I liked The Photograph, but I couldn’t fall entirely in love with it because there were just too many distractions diverting my focus from what I wanted to love most: watching Mae and Michael fall head over heels for each other.

That’s not to say I didn’t like watching Mae’s mother, Christina, and the man of her heart Isaac’s star-crossed love story. I was just frustrated that we kept being shifted away from the couple we were watching again and again.

The Photograph takes us through the flashback love story of Christina Eames and Isaac Jefferson all the way to the current day tale of Mae and Michael. We see how one mother’s past affects her daughter’s future, and learn a hell of a lot about family and all the different kinds of love we encounter every single day.

As much as I wanted this to be a sweeping romance for LaKeith Stanfield and Issa Rae’s characters, ultimately, this story isn’t really even about them.
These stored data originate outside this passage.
{"formula": "Ir (Fm-3m, powder, fcc)", "source": "lab-measured", "bulk modulus [GPa]": 339}
{"formula": "Ta0.785W0.215 (Im-3m, 298 K)", "source": "lab-measured", "bulk modulus [GPa]": 216.7}
{"formula": "FeH2SO5 (C2/c)", "source": "lab-measured", "bulk modulus [GPa]": 45}
{"formula": "Mg2SiO4 (Pnma)", "source": "lab-measured", "bulk modulus [GPa]": 128.8}
{"formula": "Co (P63/mmc)", "source": "lab-measured", "bulk modulus [GPa]": 190}
{"formula": "MgFe2O4 (Fd-3m, powder, spinel, 300 K)", "source": "lab-measured", "bulk modulus [GPa]": 170.5}
{"formula": "Tm2Ir2O7 (Fd-3m, powder, pyrochlore, 300 K)", "source": "lab-measured", "bulk modulus [GPa]": 206.2}
{"formula": "MoS2 (R3m, 3-layer polytype, powder, 300 K)", "source": "lab-measured", "bulk modulus [GPa]": 49}
{"formula": "Mn3O4 (I41/amd)", "source": "lab-measured", "bulk modulus [GPa]": 132.6}
{"formula": "CN2 (I-42d)", "source": "lab-measured", "bulk modulus [GPa]": 419}
{"formula": "YPO4 (I41/amd, zircon)", "source": "lab-measured", "bulk modulus [GPa]": 132}
{"formula": "Fe1.2Mg0.8SiO4 (Fd-3m)", "source": "lab-measured", "bulk modulus [GPa]": 203}
{"formula": "EuPd3B0.48 (Pm-3m, powder, cubic, boron-filled Cu3Au type (perovskite-related), 300 K)", "source": "lab-measured", "bulk modulus [GPa]": 125}
{"formula": "Fe2As (P4/nmm)", "source": "lab-measured", "bulk modulus [GPa]": 168.6}
{"formula": "ZnAu (Pm-3m)", "source": "lab-measured", "bulk modulus [GPa]": 131.5}
{"formula": "Mn (I-43m, powder)", "source": "lab-measured", "bulk modulus [GPa]": 131}
{"formula": "Mo5Si3 (I4/mcm)", "source": "lab-measured", "bulk modulus [GPa]": 242}
{"formula": "Cs0.83Fe1.72Se2 (I4/mmm, powder, ThCr2Si2-type average structure)", "source": "lab-measured", "bulk modulus [GPa]": 22.3}
{"formula": "NaCr(SiO3)2 (C2/c, with a fitted pressure derivative of 2.0, by high-pressure x-ray diffraction, on a single crystal)", "source": "lab-measured", "bulk modulus [GPa]": 134}
{"formula": "C3H7O2N (P212121, give or take 0.6)", "source": "lab-measured", "bulk modulus [GPa]": 13.1}
{"formula": "SrWO4 (I41/a, powder, scheelite)", "source": "lab-measured", "bulk modulus [GPa]": 63}
{"formula": "Li (Im-3m, polycrystal, 295 K)", "source": "lab-measured", "bulk modulus [GPa]": 11.1}
{"formula": "La2Sn2O7 (Fd-3m, powder)", "source": "lab-measured", "bulk modulus [GPa]": 183}
{"formula": "As2O3 (Fd-3m, powder)", "source": "lab-measured", "bulk modulus [GPa]": 7}
{"formula": "Ni(CN)2 (I41/amd, powder)", "source": "lab-measured", "bulk modulus [GPa]": 11.7}
{"formula": "As2Te3 (C2/m, powder)", "source": "lab-measured", "bulk modulus [GPa]": 24}
{"formula": "LuPO4 (I41/amd)", "source": "lab-measured", "bulk modulus [GPa]": 169.3}
{"formula": "CuFeO2 (R-3m, 3-layer polytype, powder)", "source": "lab-measured", "bulk modulus [GPa]": 156}
{"formula": "Pb3MgNb2O9 (Pm-3m)", "source": "lab-measured", "bulk modulus [GPa]": 103}
{"formula": "CdCO3 (R-3c, powder, 295 K)", "source": "lab-measured", "bulk modulus [GPa]": 98}
{"formula": "ZnS (F-43m, zincblende)", "source": "lab-measured", "bulk modulus [GPa]": 76.9}
{"formula": "Ag (Fm-3m)", "source": "lab-measured", "bulk modulus [GPa]": 101.2}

I mean, sure, their connection is what sends Issa Rae’s Mae diving into her mother’s life and history, but the real love story here is the twisted and complicated connection between a daughter and a mother, with an intricate father and a step-father tacked on as well.

And I would have been happy to watch a story about a complicated mother/daughter relationship with the father storyline as an added bonus, but that’s not what The Photograph was sold as. And I mean, with a Valentine’s weekend release, they may have leaned heavier on the romance rather than familial love story to get more people in theaters. But I think that strategy does the movie a disservice.

For every second we spend with Michael and Mae together on screen, it feels like we spend at least 10 more away from them, or with them apart. Usually that ebb and flow increases the tension in a love story, but here, the time away just alienates the audience from the connection until they’re together on screen again.

That said, the nuanced story plays well. Issa Rae uses her emotive eyes to sell the ups and downs of a newly blossoming love. I believed the attraction and mixed feelings of the brand new relationship brewing between Michael and Mae.

I loved watching as LaKeith and Issa Rae’s characters felt each other out a bit, trying to decide if this was the one to fight for, or if they should let the distance spell defeat. I just wish I had seen more of their chemistry, if maybe their story could have spent more time together, rather than seeing them apart, discussing their chemistry with everyone else.

Bottom line is, I wish I had either gotten more of the Mae and Michael story, or gone in expecting a different movie. Either way, I think I would have enjoyed The Photograph more than I did. There was a solid foundation built at the beginning, but the final act of this film just didn’t bring home the all-encompassing love story I was hoping for.